Here then are some things I think any sane language ought to have. (There are no sane languages, as far as I know. Typescript comes closest.) I’ve never written a programming language, and as such am only lightly familiar with technical terminology. Consider this to be a user’s feature-asks, to be treated as you would the requests of any user.

Constraints

First up: constraints. (This is a catch-all name for “refinement types”, “contracts”, and “dependent types”.)

This is so basic I can’t believe it’s not commonplace. There is a difference between an integer variable

x: int

and a non-negative integer variable:

x: int
assert x > 0

The fact that x is non-negative should flow through the program just like the fact that x is an int. You should only have to check this constraint once when the value is first assigned to the type at the program’s “boundary”. If you receive a value of such a type, you can safely trust that the constraint holds.
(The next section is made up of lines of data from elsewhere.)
| Formula | Symmetry | Theory | Calculated widest gap near the Fermi level [eV] | Calculated gap between filled and empty levels [eV] | measured |
|---|---|---|---|---|---|
| WS₂ | P6₃/mmc | HSE06 hybrid DFT | 1.429 | 1.429 | band gap = 1.4 eV (indirect, bulk) |
| Hf₂N₂S | P3̄m1 | r2SCAN meta-GGA | 1.190 | 1.190 | - |
| SnSi₇ | Amm2 | HSE06@PBE | 0.711 | 0.711 | - |
| Ga₂Al₂PAs₃ | P1 | HSE06@PBE | 1.876 | 1.876 | - |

It should additionally not require a separate assert or a wrapper class or any convoluted trait or the like to declare this. The syntax should be immediately obvious to a high schooler learning to program for the first time. The typical syntax is like

Type nnInt = {x: int | x > 0}

but this is ugly because of, first, the extraneous variable name x, and second because in many cases I would like avoid having to give the constrained type a name, instead declaring it inline. My instinct is to use a Scala-like “anonymous argument” symbol _, acting like the

x: {int, _ > 0} = ...

Or perhaps we do without the braces:

x: int, _ > 0 = ...

Or a list?

x: [int, _ > 0]

(My code examples will be in no particular language—some kind of blur of Python, Typescript, and Scala.)

These syntaxes read as if _ > 0 is a “statement”, with the existence of such an x implying that any statements in its definition are true. I then imagine giving int the same semantics, though this would conflict with conventional meaning of int(x) as a cast or constructor.

I’ll use { ... } for the rest of the post, but I suspect I will eventually prefer the square brackets [ ... ], viewing the type declaration as a list of “constraints” or “facts” about the variable which are asserted to hold. We’ll see.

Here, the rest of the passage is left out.